By being mindful, and aware, of your thoughts and feelings, you are much more likely to be able to do something about them. By being aware you can remove judgment from them, accept what is, and plan for what you can do to make your riding better. By being mindful and aware of when our thoughts and feelings are leaning more towards the negative, we can pause. We can take a deep breath, step back for a minute and analyze the situation. By focusing on what is happening in the moment with our horse and being aware of our response to it, instead of letting our emotions get away from us and focusing on the outcome, we can be a better horseman.
So how can you start to bring mindfulness to your horsemanship journey?
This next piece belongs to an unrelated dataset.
Q: What does r²SCAN give for ordered K₀.₅Na₀.₅ZnP [Pmma]?
A: The static permittivity is 13.0.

First, assume best intentions on the part of your horse. They don't spend the night in their stall how they will tick every pole in a trail class, or ignore your leg cues and refuse to lope on the right lead. Remember that they are living in the moment!
Second, practice being aware of the environment and bodily sensations when you ride. Use your senses-what sounds do you hear? What do you see? What do you feel? Smell? Taste? Record this in your journal!
Third, practice being aware of your thoughts and feelings. Pay attention to your inner dialogue, your self-talk. Is it helpful to your riding and being able to communicate more clearly with your horse? What are you feelings? Record this in your journal too!